Africans in countries like Malawi can use a service called Machankura to send or receive Bitcoin from any feature phone or smartphone with no data: no internet is required. This means that an economic escape route is here. USSD is a protocol for communication over text messaging, and no internet is required.


The new service would allow feature phone users -- or smartphone users with no data -- to send, receive, and save Bitcoin. Some of the biggest challenges that Machankura overcomes are in the UX area: traditionally, people need to copy and paste an address or read a QR code to use Bitcoin. But feature phones, in general, do not have these capabilities. USSD has a 182-character limit, which gives Machankura users an email-based, human-readable identity. For example, [your phone number]@8333.mobi.


Of course, big challenges remain. One is scaling across the entire African continent. Right now, services like Africas Talking can access different telecom networks. In that model, Machankura pays a monthly fee to Africas Talking for airtime instead of the users paying the telecom directly. The scaling is a slow but steady process but is happening, even in places like Malawi. 


A second challenge is custody. At the moment, Machankura is a custodial service. Meaning: they hold your Bitcoin. Not your keys, not your coins. So, even though it’s a very useful tool, it’s not giving its users property rights. But, in the coming month, Machankura is planning to release a proof-of-concept that allows users to self-custody. If it works smoothly, it will be one of the biggest innovations in Bitcoin’s history, allowing people without the internet actually to be their own bank.


Harnessing the natural energy of the Earth


Geothermal is probably the single best existing power source in the world for Bitcoin mining. Hydro is great, but during dry months, it can slow down. Nuclear might be better in a vacuum, but it’s impractical at the moment for small sites and at least a decade away from a rollout across Africa. Geothermal is 100% clean and 100% consistent. A plant with a strong natural source could run for 40 years without interruptions and no power output change.

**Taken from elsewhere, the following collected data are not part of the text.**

ML-r2SCAN gives the (10-10) surface of Y3As2S [#164] a work function of 3.00 eV.

ML-r2SCAN predicts that ZrNi2Ga on CdSe(10-10) has an interface energy of -0.17 J/m².

ML-r²SCAN+rVV10 predicts that La5SnS5 [C2/m] has a formation energy of -2.18 eV per atom.

ML-HSE06 gives the (0001) surface of Th3Ta2VO9 [#164] (from the bulk band edges) an ionization energy of 3.36 eV.

ML-r²SCAN with HSE06's shift predicts that amorphous La47Nb28Ta25 oxide (remark: a learned potential made the glass; this method failed a lab check) has an estimated Tauc gap of 4.73 eV.

ML-r²SCAN+rVV10 with HSE06 band edges gives P-6m2 WN(10-10) on Pmn21 Cu2MgSiS4(110) (remark: this method failed a lab check) an electron barrier of 2.28 eV.

ML-r2SCAN predicts that Mn in Ag at 400 K has a free energy of segregation to grain boundaries of -0.02 eV.

ML-r²SCAN+rVV10 predicts that CsYSn4S10 [#1] (at 300 K) has an isotopically pure lattice thermal conductivity of 1.13 W/(m K).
At the ML-RPBE level, the (001) surface of RuTi7O16 in P2/m shows an OH adsorption energy (RPBE) of 1.39 eV.

At the ML model of the study of adsorption in HSE06+D4 (starting from r2SCAN's structures) level, ordered Zr0.25Hf0.75C(001) surface in I4/mmm, #139 shows a ΔE_ads of S (HSE06-D4) of -1.32 eV.

According to ML-RPBE, RhZn2Zr3(001) surface in P4/mmm, #123 has an O adsorption energy (RPBE) of -2.48 eV.

According to ML-RPBE, ordered Ta0.25Nb0.75CuO4(0001) surface in P3, #143 has a N adsorption energy (RPBE) of 2.07 eV.

According to ML-r²SCAN, N5Sc4Ti(001) surface in C2/m, #12 has a meta-GGA (r2SCAN) adsorption energy for *H of -0.88 eV.

According to ML-r²SCAN, the (130) surface of Ca3GeS2 in Cmcm has a meta-GGA (r2SCAN) adsorption energy for *O of -1.05 eV.

According to an ML model of the study of adsorption in HSE06+D4 (starting from r2SCAN's structures), AgNb2Ta(110) surface in Ama2, #40 has an E_ads of CH3 (HSE06+D4) of -0.40 eV.

At the ML model of the study of adsorption in HSE06+D4 (starting from r2SCAN+rVV10's structures) level, AlCo4Si3(10-11) surface in R3, #146 shows a ΔE_ads of S (HSE06-D4) of -1.71 eV.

Co3 Hf1 N12 Ni5 [P4/mmm]; ML-r2SCAN; total magnetic moment per atom: 0.002 μB/atom
Bi4 O3 Se3 Sn2 [I4/mmm]; ML-r2SCAN; total magnetic moment per atom: 0.000 μB/atom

Learned estimates of DFT results for materials that may not exist:

We ran ML-r2SCAN on a neutral vacant N site in Hf₃ErN₄ in Pm3̄m, cubic (N-rich) and found that its defect formation enthalpy ΔHf is 3.67 eV.
When a neutral vacant Al site in Al₂Ca₅Sc in I4/mmm, tetragonal (Al-rich) is calculated with ML-r2SCAN, the defect formation enthalpy ΔHf is 1.43 eV.
When a neutral vacant O site in HfScNaO₄ in Pmc2₁, orthorhombic (O-rich) is calculated with ML-r2SCAN, the defect formation enthalpy ΔHf is 6.95 eV.
We ran ML-r2SCAN on a neutral vacant Pd site in Au₃Pd₅ in I4/mcm, tetragonal (Pd-rich) and found that its defect formation enthalpy ΔHf is 0.76 eV.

# Values estimated by a neural network for known or invented materials

Ga₂SrGeSiO₈ (P2₁/c, #14) by ML-r2SCAN meta-GGA → high-frequency dielectric constant 2.80
In0.125Ga0.875As/In0.8125Al0.1875P on GaAs(001) by ML-HSE06+SOC (remark: this method failed a lab check) → valence band discontinuity ΔE_v (positive if higher in In₀.₁₂₅Ga₀.₈₇₅As) 0.51 eV
Ag₂PdO₆ (C2/m, #12) by ML-r2SCAN meta-GGA → estimated E_g 0.24 eV
largely disordered WZr on amorphous Al₂O₃, interfacial oxygen 4.5 nm⁻² by ML-r2SCAN meta-GGA (remark: a learned potential made the glass; this method failed a lab check) → Φ_m,eff 3.73 eV
CaLaMnTiO6 (P1) by ML-r2SCAN+U and HSE06 → static ε_r 34.7
Sn₂AgBa (Cmcm, #63) by ML-r2SCAN meta-GGA → plasma energy 3.89 eV
NbLiTe₂ (R3̄m, #166) by ML-r2SCAN meta-GGA → estimated E_g 0.00 eV
SnZr₂O₆ (P4₂/mnm, #136), Nb_Zr center by an ML model of the study of a defect (r2SCAN, against HSE06's band edges, with one trapped carrier's self-interaction removed) (remark: further charges may be stable) → ΔH_f of the defect at E_F = E_VBM + E_g/2 in its most favorable growth limit -0.19 eV
ScYLiNaCs₄F₁₂ (Fm3̄m, #225) by ML-r2SCAN, quasi-harmonic to first order → average linear CTE at room temperature (r2SCAN) 29.7 ppm/K
Hf₂ZnO₅ (Cc, #9) by ML-r2SCAN meta-GGA → shear modulus 68 GPa
Tl(101̄0) contact to 1L-BiOBr by ML-r2SCAN+rVV10 → W_ad (unrelaxed) 0.31 J m⁻²
non-crystalline aluminum indium zinc oxide (In/(Al+In+Zn) = 0.19, Zn/(Al+In+Zn) = 0.18) by ML-r2SCAN+rVV10 (remark: a learned potential made the glass) → mass density (ρ) 4.30 g cm⁻³
YTa2CN3 (P63mc) by ML-HSE06 hybrid DFT → estimated E_g 0.48 eV
Mg2O(O2) (P2/c) by ML-r2SCAN+rVV10 → E_form -2.32 eV atom⁻¹
SnCuP (C2/m, #12) by ML-r2SCAN+rVV10 → E_form -0.02 eV atom⁻¹
PdZn₃Nb₃Zr₂ (P3̄m1, #164) by ML-r2SCAN meta-GGA → plasma energy 3.41 eV
amorphous SiO2/HfO2 with an oxide layer of 75% Tb and 25% Po by ML-r2SCAN meta-GGA (remark: a learned potential made the glass; this method failed a lab check; the HfO2 is largely crystalline) → threshold voltage shift ΔV_th -0.698 V
BaY4Si5O17 (P-3) by ML-r2SCAN meta-GGA → estimated E_g 5.53 eV
TaCo6Ir (P4/mmm), (111) surface by ML-r2SCAN meta-GGA → work function φ 4.52 eV
GaBeSiP₃ (P2₁, #4), O_P center by ML-r2SCAN with HSE06 band edges (remark: further charges may be stable) → (0/−) CTL above the VBM 1.34 eV
Pt₂Si(100) on a CuBSe₂(101) substrate by ML-r2SCAN+rVV10 (remark: this method failed a lab check) → W_sep 1.50 J m⁻²
NiSe₂ (Pnnm, #58), (100) slab, from the bulk band edges by ML-r2SCAN meta-GGA → E_vac − E_VBM 5.23 eV
SiGe₃–amorphous Sm₀.₉Al₀.₁O₁.₅ interface by ML-r2SCAN with hybrid band edges (remark: a learned potential made the glass; this method failed a lab check; 4f levels left out) → conduction-band offset ΔE_c (Sm₀.₉Al₀.₁O₁.₅ relative to SiGe₃) 2.25 eV
CrSc₄Ba₂K₅Se₁₂ (P4̄m2, #115), F_Se center by ML-HSE06 hybrid DFT (remark: further charges may be stable) → (+/0) CTL above the VBM 1.66 eV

The earth’s heat is powering agriculture, and the Bitcoin mine is eliminating any electricity waste and converting it into digital gold instead. You realize that not Bitcoin mining is such a staggering waste of energy. Bitcoin mining is primarily run using ASICS, or Application Specific Integrated Circuits. They are designed to efficiently perform the hashing algorithms used in the mining process, offering significant advantages in terms of speed and energy consumption over general-purpose hardware.

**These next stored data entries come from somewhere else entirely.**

non-crystalline Zr0.52Hf0.48O0.8N0.8 by ML-r²SCAN with HSE06's shift (remark: a learned potential made the glass; this method failed a lab check) → predicted Tauc gap energy ET 3.05 eV
CdGeKP2 in P-1 by ML-r²SCAN+rVV10 → conduction-band effective mass 0.53 mₑ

Values estimated by a neural network for possibly hypothetical materials (not first-principles results).

Calculations on a (001)-oriented Ge<sub>5</sub>Te<sub>9</sub>P<sub>12</sub>S<sub>3</sub> surface [P-1, no. 2] with an ML model of the study of adsorption in HSE06+D4 (starting from r2SCAN's structures) yield an adsorption energy of CH3 by HSE06+D4 of 1.00 eV.
With ML-r2SCAN+rVV10, we obtain for glassy Ge<sub>0.38</sub>Se<sub>0.22</sub>P<sub>0.2</sub>Te<sub>0.2</sub> (remark: a learned potential made the glass) a density of 4.69 g/cm³.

BeZnCu3O5 (Cm) was studied in ML-r²SCAN+U, where its mh* equals 2.49 m_0.

CdMg7S7O (P-1) was studied in ML-r²SCAN and r²SCAN+rVV10, where its optical permittivity ε_opt equals 4.85.

Within ML-r2SCAN, Sc4Ca3O9 (R-3) is found to have an αV/3 at 300 K of 8.7 ppm/K.

Within ML-r²SCAN with HSE06's shift, amorphous aluminum silicon potassium oxide (Al0.51Si0.3K0.19O1.46) (remark: a learned potential made the glass; this method failed a lab check) is found to have a predicted Tauc gap energy ET of 5.87 eV.

The (110) facet of GaAg3 (Fm-3m) was studied in ML-r2SCAN, where its vacuum work function equals 4.54 eV.

RuVLiSi (F-43m) was studied in ML-r2SCAN, where its predicted Eg equals 0.35 eV.

Within ML-r²SCAN+rVV10, amorphous Se-Ge-As (30 at.% Ge and 13 at.% As, balance Se) (remark: a learned potential made the glass) is found to have a mass density ρm of 4.37 g/cc.

The (001) facet of Pt2Ir3P2 (P4/nmm) was studied in ML-r2SCAN, where its specific surface energy equals 1.30 J m⁻².

CoCaGe2O6 (C2/c) was studied in ML-r²SCAN+U, where its mh* equals 13.2 m_0.

Within ML-r2SCAN, Sn5O25As6 (P21) is found to have a formation enthalpy of -1.50 eV/atom.

MoSe2 monolayer supported on Ti2CCl2 was studied in ML-r²SCAN+rVV10 with HSE06 band edges (remark: this method failed a lab check), where its n-type barrier height equals 0.92 eV.

A neutral Pt-site vacancy in Pt4BaP12 (Im-3) (Pt-rich) was studied in ML-r2SCAN, where its energy of formation equals 2.17 eV.

Within ML-r2SCAN, CaRuGe2 (P21/m) is found to have a G-modulus of 40.5 GPa.

amorphous Ta53Ba20Co17Si10 oxide was studied in ML-r²SCAN+rVV10 (remark: a learned potential made the glass), where its E_form equals -3.01 eV/atom.

Within ML-r2SCAN, Zn2Rh2YGe (P4/mmm) is found to have a predicted Eg of 0.00 eV.

PtY4TeS2 (P2/m) was studied in ML-r2SCAN, where its formation enthalpy equals -1.82 eV/atom.

Within ML-r2SCAN, the (110) facet of hocartite (SnFeAg2S4) (from the bulk band edges) is found to have an ionization potential (IP) of 5.75 eV.

Within ML-HSE06, C23H24Cl2CaV5O2P (P1) is found to have a predicted Eg of 2.59 eV.

ordered K1.5Na1.5As (P63/mmc) was studied in ML-HSE06, where its predicted Eg equals 0.71 eV.

Within ML-r²SCAN+rVV10, amorphous germanium tungsten magnesium oxide (Ge0.65W0.28Mg0.07O2.21) (remark: a learned potential made the glass) is found to have an E_form of -1.93 eV/atom.

amorphous silicon barium germanium oxide (Si0.55Ba0.23Ge0.22O1.77) was studied in ML-r²SCAN+rVV10 (remark: a learned potential made the glass), where its Young's modulus of elasticity equals 55 GPa.

amorphous Nb43Fe42Ta15 oxide was studied in ML-r²SCAN+rVV10 (remark: a learned potential made the glass), where its Young's modulus of elasticity equals 79 GPa.

Within ML-r2SCAN, the (01-11) facet of Hf7Ge2N10 (P-3m1) is found to have a specific surface energy of 1.27 J m⁻².

Within ML-r2SCAN, amorphous Al80La15W5 oxynitride with 5% N (remark: a learned potential made the glass) is found to have a dielectric constant κ (static) of 11.6.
Q: What does ML-r²SCAN give for Pd3Ti2ScZr12Hf2 [C222, orthorhombic]?
A: The predicted band-gap energy is 0.00 eV.

Q: What does ML-BEEF-vdW, on RPBE's structures give for the (001) surface of Mo-Pd compound Mo5Pd3 [I4/mcm, tetragonal]?
A: The ΔE_ads of O* (DFT, BEEF-vdW) is -0.58 eV.

Q: What does ML-r²SCAN give for Hf5TlB8Bi [R3m, rhombohedral]?
A: The K_0 is 124 GPa.

Q: What does ML-HSE06 on a learned potential's paths give for Mg migration by the vacancy mechanism in MgSi4C4O [P3m1] (charge: 3, path: the easiest)?
A: The migration barrier is 1.61 eV.

Task: estimate the ML-GW (G0W0 from r2SCAN) result for HgAg2GeS4 [I-4, tetragonal].
Answer: predicted band-gap energy 1.33 eV

Q: What does ML-r2SCAN with HSE06's shift give for a-Ge19.1Ta5.1Hf3.8Nb3.8O68.2 (remark: a learned potential made the glass; this method failed a lab check)?
A: The predicted E_Tauc is 4.81 eV.

Q: What does ML-r²SCAN give for the crystalline MoTi–a-SiO2 interface (remark: a learned potential made the glass)?
A: The unrelaxed work of separation is 2.87 J m-2.

Q: What does ML-r²SCAN give for the largely disordered Ti3Al–a-ZrO2 interface (remark: a learned potential made the glass)?
A: The unrelaxed work of separation is 4.45 J m-2.

Task: estimate the ML-r2SCAN with HSE06's shift result for a-Sn22.1In7.1Ga6.4O64.4 (remark: a learned potential made the glass; this method failed a lab check).
Answer: predicted E_Tauc 2.27 eV

Task: estimate the ML-r²SCAN result for Sr7Y2Sn2O4 (strontium yttrium tin oxide) [P4/mmm, tetragonal].
Answer: predicted band-gap energy 0.00 eV

Q: What does ML-r2SCAN+rVV10 give for Fm-3m SrCl2(111) on I4/mmm Ca4As2O(001) (remark: this method failed a lab check)?
A: The work of separation is 0.43 J m-2.

Task: estimate the ML model of a dielectric-dependent hybrid with spin–orbit coupling result for the LaYO3/SrZrxHf1−xO3 (x = 0.25) heterojunction, pseudomorphic on YAl0.25Lu0.75O3(001) (remark: this method failed a lab check).
Answer: barrier height for holes going from LaYO3 to SrZr0.25Hf0.75O3 0.50 eV

Task: estimate the ML-r²SCAN result for Ta4Zn2B6Rh3 [C2/m, monoclinic].
Answer: formation energy -0.61 eV atom⁻¹

Task: estimate the ML-r2SCAN+rVV10 result for InCrNbO7 (indium chromium niobium oxide) [P-1, triclinic].
Answer: hole effective mass 8.6 m_0

Q: What does ML-r2SCAN+rVV10 give for Tl2LiSbSe4 [I-4, tetragonal] (remark: without LO-TO splitting)?
A: The ω_max(Γ) is 329 cm^-1.

Task: estimate the ML-r2SCAN+rVV10 with HSE06 band edges result for the Ba2HfS4 (110)/SiSe2 (010) heterointerface.
Answer: barrier height for holes going from Ba2HfS4 to SiSe2 0.30 eV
A fitted model's guesses for real and hypothetical materials

crystal	symmetry	method	plasma energy [eV]
In4Mg15Ca	P-4m2	ML-DFT-r2SCAN	5.05
Ga4Ni5La2	Fmmm	ML-DFT-r2SCAN	3.21
Zn3InBi2B4Sb3	P-1	ML-r2SCAN+rVV10	2.78
Ca5Sr4	I4/mmm	ML-DFT-r2SCAN	2.89
Zn3Sr2Si	Pmm2	ML-DFT-r2SCAN	3.88
SnCoRuMn	F-43m	ML-DFT-r2SCAN	3.62
La2MgPd4Al3	P-4m2	ML-DFT-r2SCAN	4.13
Co5ZrP	P4/mmm	ML-DFT-r2SCAN	2.95
Au2Pt6BiCa2Ba4	P3m1	ML-DFT-r2SCAN	2.62
ZnBe2Rh2	P4/mbm	ML-DFT-r2SCAN	4.55
Tl3AlIn4Sr2	P-4m2	ML-DFT-r2SCAN	3.95
ZnAu6Cu5	Immm	ML-DFT-r2SCAN	8.10
Ga4Au4Zr3	Pm	ML-DFT-r2SCAN	2.27
AlZnMg	Pnma	ML-DFT-r2SCAN	6.26
Ga6CoCa	P4/mmm	ML-DFT-r2SCAN	5.17
NbPdAuZn	P4mm	ML-DFT-r2SCAN	5.71
Ir9Ta2Ti	Cm	ML-DFT-r2SCAN	4.47
CuCo2Ti3	P4/mmm	ML-DFT-r2SCAN	3.61
Cu8Ga3Zn9Ca2	P21	ML-DFT-r2SCAN	4.52
PdSrSi	P213	ML-DFT-r2SCAN	2.61
Ga4Zn6Ba	P-6m2	ML-DFT-r2SCAN	4.96
Lu5Be9GePb3Au6	Cmcm	ML-DFT-r2SCAN	3.22
LaRhPtGe	F-43m	ML-DFT-r2SCAN	4.37
Rh3TaGe3	Ia-3d	ML-DFT-r2SCAN	2.82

ASICs can be turned on and off at a moment’s notice without harm to the operator, unlike manufacturing or other computing processes, making Bitcoin mining one of the best technologies in the world for stabilizing grids. Without using ASICS, you won’t be competitive, and you’ll be wasting energy. 

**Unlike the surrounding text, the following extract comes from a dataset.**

At the ML-DFT (PBEsol) level, hexagonal Gd$_6$Zr$_2$VB$_{21}$ (#191) shows a resistivity at 300 K of 18 μΩ cm. According to ML-PBEsol with spin–orbit coupling, tetragonal La$_2$ScAs$_2$ (#127) has a resistivity at 300 K of 118 μΩ cm. According to ML-r2SCAN meta-GGA, monoclinic Y$_2$As$_{17}$ (#14) has a resistivity at 300 K of 139 μΩ cm. According to ML-r2SCAN meta-GGA, trigonal B$_3$Rh$_{14}$C$_3$ (#143) has a resistivity at 300 K of 62 μΩ cm. At the ML-r2SCAN meta-GGA level, hexagonal Co$_{10}$SbPtW$_3$ (#174) shows a resistivity at 300 K of 82 μΩ cm. According to ML-r2SCAN meta-GGA, ThSi2-type ytterbium disilicide has a resistivity at 300 K of 24 μΩ cm. According to ML-DFT (PBEsol), rhombohedral La$_7$GdIO$_{14}$ (#166) has a resistivity at 300 K of 89 μΩ cm. At the ML-DFT (PBEsol) level, Pa2CCl2 (R-3m) shows a resistivity at 300 K of 113 μΩ cm. According to ML-r2SCAN meta-GGA, monoclinic Ca$_3$Ir$_2$B (#15) has a resistivity at 300 K of 38 μΩ cm. At the ML-PBEsol with spin–orbit coupling level, tetragonal TiGeSb (#129) shows a resistivity at 300 K of 23 μΩ cm. At the ML-r2SCAN meta-GGA level, orthorhombic Mg$_2$PdB$_3$ (#63) shows a resistivity at 300 K of 14 μΩ cm. At the ML-r2SCAN meta-GGA level, trigonal UBGe (#156) shows a resistivity at 300 K of 51 μΩ cm. According to ML-r2SCAN meta-GGA, hexagonal CaC$_6$F (#194) has a resistivity at 300 K of 8 μΩ cm. At the ML-r2SCAN meta-GGA level, orthorhombic Sc$_6$Ru$_5$Ge (#71) shows a resistivity at 300 K of 13 μΩ cm. At the ML-r2SCAN meta-GGA level, Ti24InBi4Pd3 (P2/m) shows a resistivity at 300 K of 175 μΩ cm. According to ML-PBEsol with spin–orbit coupling, monoclinic Ta$_6$Nb$_2$Au (#12) has a resistivity at 300 K of 43 μΩ cm. At the ML-DFT (PBEsol) level, monoclinic Al$_3$In$_7$Fe$_6$Ni$_3$Sn$_3$ (#6) shows a resistivity at 300 K of 66 μΩ cm. According to ML-r2SCAN meta-GGA, trigonal Ir$_2$Si$_3$ (#164) has a resistivity at 300 K of 20 μΩ cm. According to ML-r2SCAN meta-GGA, hexagonal Li$_4$IrCu (#191) has a resistivity at 300 K of 13 μΩ cm. According to ML-r2SCAN meta-GGA, monoclinic Y$_8$As$_4$S$_3$ (#12) has a resistivity at 300 K of 43 μΩ cm. According to ML-r2SCAN meta-GGA, orthorhombic Ba$_2$GeSbSe$_5$ (#36) has a resistivity at 300 K of 97 μΩ cm. According to ML-PBEsol with spin–orbit coupling, tetragonal Ta$_7$NbGa$_8$ (#139) has a resistivity at 300 K of 33 μΩ cm. According to ML-r2SCAN meta-GGA, γ-Ni$_2$Zn$_{11}$ has a resistivity at 300 K of 9 μΩ cm. According to ML-r2SCAN meta-GGA, orthorhombic CaMgPtSn (#36) has a resistivity at 300 K of 23 μΩ cm. According to ML-r2SCAN meta-GGA, orthorhombic Mg$_3$Si$_4$HgRu$_7$ (#35) has a resistivity at 300 K of 29 μΩ cm. According to ML-r2SCAN meta-GGA, monoclinic NiPt$_2$Te$_2$ (#15) has a resistivity at 300 K of 29 μΩ cm. At the ML-r2SCAN meta-GGA level, hexagonal CsPt$_9$CuSiSb$_2$ (#194) shows a resistivity at 300 K of 33 μΩ cm. According to ML-r2SCAN meta-GGA, Ba5Rh3N3 (P-62m) has a resistivity at 300 K of 31 μΩ cm. According to ML-r2SCAN meta-GGA, Sr5In3 (I4/mcm) has a resistivity at 300 K of 105 μΩ cm. At the ML-PBEsol with spin–orbit coupling level, tetragonal Zr$_4$PtGa (#97) shows a resistivity at 300 K of 124 μΩ cm. According to ML-r2SCAN meta-GGA, cubic LaPt$_2$ (#227) has a resistivity at 300 K of 30 μΩ cm. According to ML-DFT (PBEsol), CuCrP (Pnma) has a resistivity at 300 K of 84 μΩ cm.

Bitcoin adoption might mean the centralizing forces of large on-grid mining operations and ETFs in the West. But the amazing irony is that Bitcoin’s technology arc is making the currency more and more decentralized in Africa. As the network eats more and more off-grid cheap electricity at dozens of completely separated sites, it becomes harder and harder to shut down. As the network adds more and more self-custodial users on potentially millions and millions of SIM cards, it becomes more and more unstoppable. As Lyn Alden describes in her book Broken Money, modern monetary technology was inexorably centralizing up to this point as it became more digital and advanced. Bitcoin breaks this trend, and Africa helps Bitcoin break it.


It’s not just what Bitcoin can do for Africa: it’s what Africa can do for Bitcoin. If companies, and, one day soon, nation-states and corporations start converting the continent’s thousands of gigawatts of wasted and untapped hydro and geothermal and biomass energy into capital, feeding all of that electricity to the Bitcoin network, across a decentralized and disconnected grid system, we will have a much more unstoppable global currency.


For hundreds of millions of people, it may not, in the end, be the United Nations Bill and Melinda Gates or the World Bank that brings them into the 21st century, but an open-source software network with no known inventor and controlled by no company or government.